I am an engineer who is currently working with some network optimization problem. In my work, I encounter a strange optimization problem that seems to be convex but it has some cubic and quartic constraint. The problem look like this
$\begin{array}{*{20}{c}} {\mathop {\min }\limits_{x,y,z,t,y} }&{x + y + z + t + y}\\ {}&{{a_1}{x^3} + {a_2}{y^3} + {a_3}{z^3} - t \le 0}\\ {}&{{b_1}{x^4} + {b_2}{y^4} + {b_3}{z^4} - y \le 0}\\ {}&{x + y + z + t + y \ge 1}\\ {}&{...{\rm{and}}\,{\rm{some}}\,{\rm{linear}}\,{\rm{constraints}}} \end{array}$
Here all of $a_1,a_2,a_3,a_4$ and $b_1,b_2,b_3,b_4$ are just some positive number. The decision variable $x,y,z,t,y$ are non negative.
What should I do to deal with this type of problem ?.
Edit:
In some situations, the objective function is not linear but may be a sum of quadratic and cubic terms ${x^2} + {y^2} + {z^2} + {t^3} + {y^3}$
Thank you very much !
For a model to be convex, both the objective function and the feasible region must be convex. The objective function $x + 2y + z + t$ is convex because it is linear, so we can get that out of the way. For a constraint to be convex, its eigenvalues for the hessian must be positive. In other words, there are two definitions we need to use:
A matrix is called positive semi-definite if it is symmetric and all its eigenvalues are non-negative.

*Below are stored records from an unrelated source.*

Rough figures, taken from calculations and perturbed at random

{"formula": "monoclinic ZrO2", "case": "extra H atom between lattice sites and the La-on-Zr substitution on neighbouring sites", "xc": "approximate HSE06", "remark": "the host may rearrange around La_Zr–H_i(+2)", "thermodynamic +2/+1 level above the valence band [eV]": 0.13}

Machine-learning estimates, not calculations

Compound & Space group & Case & Functional & Migration barrier [eV] \\
\hline
Al2O3 & C2/m & W migration by the interstitial mechanism, θ-phase, charge 0 & surrogate r2SCAN & 0.99 \\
Estimates for ideal, clean interfaces

P6/mmm ScB2(10-11) on I4/mcm TiSb2(110) by ML-estimated r²SCAN+rVV10 → work of separation 2 J/m²
rhombohedral LiPb(101̄1) deposited on tetragonal Ta₂Si(101) by ML-estimated r²SCAN+rVV10 → work of separation 2 J/m²
cubic Sc₃InN(100) deposited on tetragonal LaOBr(001) by ML-estimated r²SCAN+rVV10 (remark: this method failed a lab check: work of separation) → work of separation 0.5 J/m²
Cmcm Sr3Sn2O7(100) on I-4 ZnAl2Te4(100) by ML-estimated r²SCAN+rVV10 → work of separation 0.3 J/m²
trigonal CaZn₂P₂(0001) deposited on rhombohedral KSmS₂(0001) by ML-estimated r²SCAN+rVV10 → work of separation 0.3 J/m²
cubic InP(100) deposited on cubic PrN(100) by ML-estimated r²SCAN+rVV10 → work of separation 1 J/m²
cubic Laves phase LuIr₂(111) deposited on hexagonal Re(101̄1) by ML-estimated r²SCAN+rVV10 → work of separation 5.3 J/m²
A15 W(110) deposited on orthorhombic Rh₂O₃(001) by ML-estimated r²SCAN+rVV10 (remark: this method failed a lab check: work of separation) → work of separation 5.4 J/m²
B2 ThTe(110) deposited on tetragonal Si₃Ge(112) [diamond structure (110)] by ML-estimated r²SCAN+rVV10 (remark: this method failed a lab check: work of separation) → work of separation 2.2 J/m²
R-3m RbLaO2(0001) on Fm-3m SnTe(100) by ML-estimated r²SCAN+rVV10 → work of separation 0.2 J/m²
P63/mmc Hf2S(0001) on Pnma NiSi(111) by ML-estimated r²SCAN+rVV10 → work of separation 4.7 J/m²
P213 CoSi(100) on P42/mnm MnF2(100) by ML-estimated r²SCAN+rVV10 (remark: this method failed a lab check: work of separation) → work of separation 0.7 J/m²
Pm-3n Mo3Ga(100) on P63/mmc VP(10-10) by ML-estimated r²SCAN+rVV10 → work of separation 3.8 J/m²
Pnma PtSi(100) on P6/mmm YbSi2(11-20) by ML-estimated r²SCAN+rVV10 → work of separation 2.4 J/m²
orthorhombic ScGe₂(010) deposited on cubic HfRu(110) by ML-estimated r²SCAN+rVV10 → work of separation 3.8 J/m²
α-Ti₃SiC₂(0001) deposited on cubic LaZn(110) by ML-estimated r²SCAN+rVV10 → work of separation 3 J/m²
face-centered cubic Pb(110) deposited on tetragonal Ni₃P(110) by ML-estimated r²SCAN+rVV10 → work of separation 1.6 J/m²
rhombohedral MgPSe₃(0001) deposited on trigonal SnSe₂(0001) by ML-estimated r²SCAN+rVV10 → work of separation 0.2 J/m²
antifluorite Rh₂P(110) deposited on tetragonal MnF₂(110) by ML-estimated r²SCAN+rVV10 (remark: this method failed a lab check: work of separation) → work of separation 0.6 J/m²
Au(001)/YAlO₃(010) interface by ML-estimated r²SCAN+rVV10 (remark: this method failed a lab check: a work of adhesion's change between two substrates) → work of separation 1.6 J/m²
cubic GaP(110) deposited on cubic KZnF₃(100) by ML-estimated r²SCAN+rVV10 → work of separation 1 J/m²
orthorhombic Ir₂Si(100) deposited on 413 MAX phase AlTi₄N₃(0001) by ML-estimated r²SCAN+rVV10 → work of separation 5.9 J/m²
C2/m Ni3Sn4(001) on Fd-3m ZnAl2O4(100) by ML-estimated r²SCAN+rVV10 (remark: this method failed a lab check: work of separation) → work of separation 1.5 J/m²
P6322 Ni3N(0001) on P63/mmc AlTi4N3(0001) by ML-estimated r²SCAN+rVV10 → work of separation 6.1 J/m²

Source of all values: a machine-learned model estimating the named method's output, not calculations or measurements. Some random noise has been added.

In estimated HSE06, the pair binding energy (neutral charge states, negative if unbound) associated with Y on the Si sublattice with an extra Cr atom between lattice sites as its nearest neighbour in SiGe is 1.8 eV.
For the binding energy (energy released when two neutral defects form a neutral pair) of H substituting for Ge paired with Mo substituting for Ge at nearest-neighbour distance in germanium, estimated HSE06 yields 2.08 eV.
The table lists the estimated HSE06 capture energy (drop in energy on adding one neutral interstitial to the neutral cluster) for the defect in silicon made by adding an interstitial C atom to a single Zn2V defect as 4.4 eV.
In estimated HSE06, the vacancy-dopant cluster binding energy (amount by which the neutral cluster lies below all its isolated neutral parts) associated with the vacancy-dopant cluster Sb2AlV in silicon is 4.8 eV.
Entry for the defect in silicon made by adding the Mo_i defect to a vacant site bordered by one N in substitutional positions (remark: all defects neutral): estimated HSE06 binding energy of the added interstitial = 3.03 eV.
For the Nb interstitial immediately neighbouring the Y-on-Ge substitution in Ge (Fd-3m) (remark: all defects neutral), the pair binding energy expected from estimated HSE06 is 2.4 eV.
With the estimated HSE06 functional, the defect-pair binding energy for the 1NN complex of a single Ru interstitial with the Ni_i defect in SiGe, ordered as zinc blende (the real alloy is random) (remark: all defects neutral) works out to about 1.41 eV.
In this work, the binding energy (cost of moving the two defects far apart, all species neutral) for Ge containing a single Y atom replacing Ge and an extra H atom between lattice sites as nearest neighbours at the estimated HSE06 level is 2.18 eV.
Here the defect binding energy (pair and separate parts all uncharged, positive means bound) for an extra Au atom between lattice sites next to an extra Pd atom between lattice sites in SiGe is given by estimated HSE06 as 1.18 eV.
The sequential binding energy (energy with which the preformed neutral cluster holds one further neutral interstitial) obtained with estimated HSE06 for the Mn_i defect attached to a vacancy whose nearest neighbours include one N in Si is 3.3 eV.
The estimated HSE06 binding energy for the nearest-neighbour pair of interstitial O and Pd occupying one Si site in Si (remark: all defects neutral) is 0.3 eV.
When germanium containing the Pd interstitial attached to a vacancy decorated with four Bi on adjacent substitutional sites is treated with estimated HSE06, the interstitial detachment energy (cost of moving the added interstitial far from the cluster, all species neutral) is 0.5 eV.

Estimated by a model fitted to DFT

| compound | case | method | remark | charge-state transition level (0/+1) referenced to the VBM [eV] |
|---|---|---|---|---|
| cubic diamond (C) | defect pair of Au on a lattice site and a vanadium interstitial defect | estimated HSE | shallow levels aren't counted | 1.78 |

These calculated values have been blurred a little, so none is exact.

Applied to interstitial gold diffusion in AlAs (q=+1), approximate r²SCAN gives the migration barrier for 3D diffusion as 0.08 eV.
Our approximate r²SCAN estimate of the highest TS energy among impurity hops for V_Ta-mediated Pd_Ta diffusion in bcc Ta (Im-3m) is about 1.6 eV.
The predicted E(impurity in Ge) − E(impurity in Si) for Br in an interfacial interstitial site of the Ge-on-Si(110) heterostructure (incorporated dose: 1.59x10^14 at/cm2) (remark: another sort of site lies lower), using approximate r²SCAN, is about -0.2 eV.
Within the approximate r²SCAN approximation, the Gibbs energy of GB segregation for Pd-doped Pt at 650 K takes the value 0.07 eV.
For reference, the approximate r²SCAN dopant–vacancy binding energy (positive for a bound pair) for V_Ru-mediated Mn_Ru diffusion in Ru is about 0.02 eV.
Question: For Fe(110) on a MoO2(−101) substrate, what is the separation work in approximate r²SCAN+rVV10? Answer: 2.5 J/m².

Estimates for ideal, clean interfaces

a P63/mmc Tl(0001)/P-3m1 La2O2Se(0001) stack was studied in ML-predicted r²SCAN+rVV10 (remark: this method failed a lab check: work of separation), where its separation work equals 0.48 J/m2.

a Pnnm NiSb2(010)/F-43m ZrCoBi(110) stack was studied in ML-predicted r²SCAN+rVV10 (remark: this method failed a lab check: work of separation), where its separation work equals 1.56 J/m2.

Machine-learning estimates, not calculations

[estimated r²SCAN+rVV10] Fm3̄m Pb(100)/Pnnm RuSb₂(110) interface (remark: this method failed a lab check: work of separation): interface separation energy = 1.06 J m⁻²
[estimated r²SCAN+rVV10] Pbcn MgNb2O6(100) on Cm AlGa3N4(010) [wurtzite (11-20)]: interface separation energy = 1.61 J m⁻²
[estimated r²SCAN+rVV10] P4₂/mnm RuO₂(101)/P3̄1m Ta₂N(112̄1̄) interface: interface separation energy = 4.5 J m⁻²
[estimated r²SCAN+rVV10] Fm3̄m Cu(100)/R3̄c Ti₂O₃(0001) interface: interface separation energy = 1.99 J m⁻²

Surrogate-model predictions

WSe2 in P63/mmc, Re migration by the interstitial mechanism, bulk 2H, charge +3 | estimated HSE | migration barrier: 1.49 eV
GaP, copper in an interstitial position paired with scandium replacing gallium (Cu(i)–Sc(Ga)) | ML-predicted HSE | Eb (Sc(Ga)^0 + Cu(i)^- -> (Sc(Ga)–Cu(i))^-, positive if bound): 0.33 eV
α-quartz SiO2 in P3_221, iron in an interstitial position paired with scandium replacing silicon (Fe(i)–Sc(Si)) | ML-predicted HSE (remark: shallow levels aren't counted) | (0/-) defect level above the top of the valence band: 5.41 eV
monoclinic HfO2 in P21/c, La on Hf's site next to Li on Hf's site | ML-estimated HSE (remark: shallow levels aren't counted) | (2-/4-) defect level above the top of the valence band: 2.29 eV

If the Hessian matrix is positive semi-definite at all points in a set, then the function is convex in that set.
Now let us look at each constraint individually,
The constraint $x + 2y + z + t \ge 1$ is linear, so that is done. For $a_1x^3+a_2y^3+a_3z^3−t\le0$, the Hessian is:
\begin{bmatrix} 6a_1x & 0 & 0 & 0\\ 0 & 6a_2y & 0 & 0\\ 0 & 0 & 6a_3z & 0\\ 0 & 0 & 0 & 0\\ \end{bmatrix}
In which the eigenvalues (the diagonals) are non-negative since $x,y,z\ge0$ and $a_1,a_2,a_3>0$, therefore this is convex. Likewise, for constraint $b_1x^4+b_2y^4+b_3z^4−y$, the Hessian is:
\begin{bmatrix} 12b_1x^2 & 0 & 0 \\ 0 & 12b_2y^2 & 0 \\ 0 & 0 & 12b_3z^2 \end{bmatrix}
In which the eigenvalues (the diagonals) are non-negative since $x,y,z\ge0$ and $b_1,b_2,b_3>0$, therefore this is convex.
Therefore, this model is convex with the original problem for the particular region space. For the additional objective function, the Hessian of that is,
\begin{bmatrix} 2 & 0 & 0 & 0\\ 0 & 6y+2 & 0 & 0\\ 0 & 0 & 2 & 0 \\ 0 & 0 & 0 & 6t \end{bmatrix}
The same logic applies, and it is therefore convex.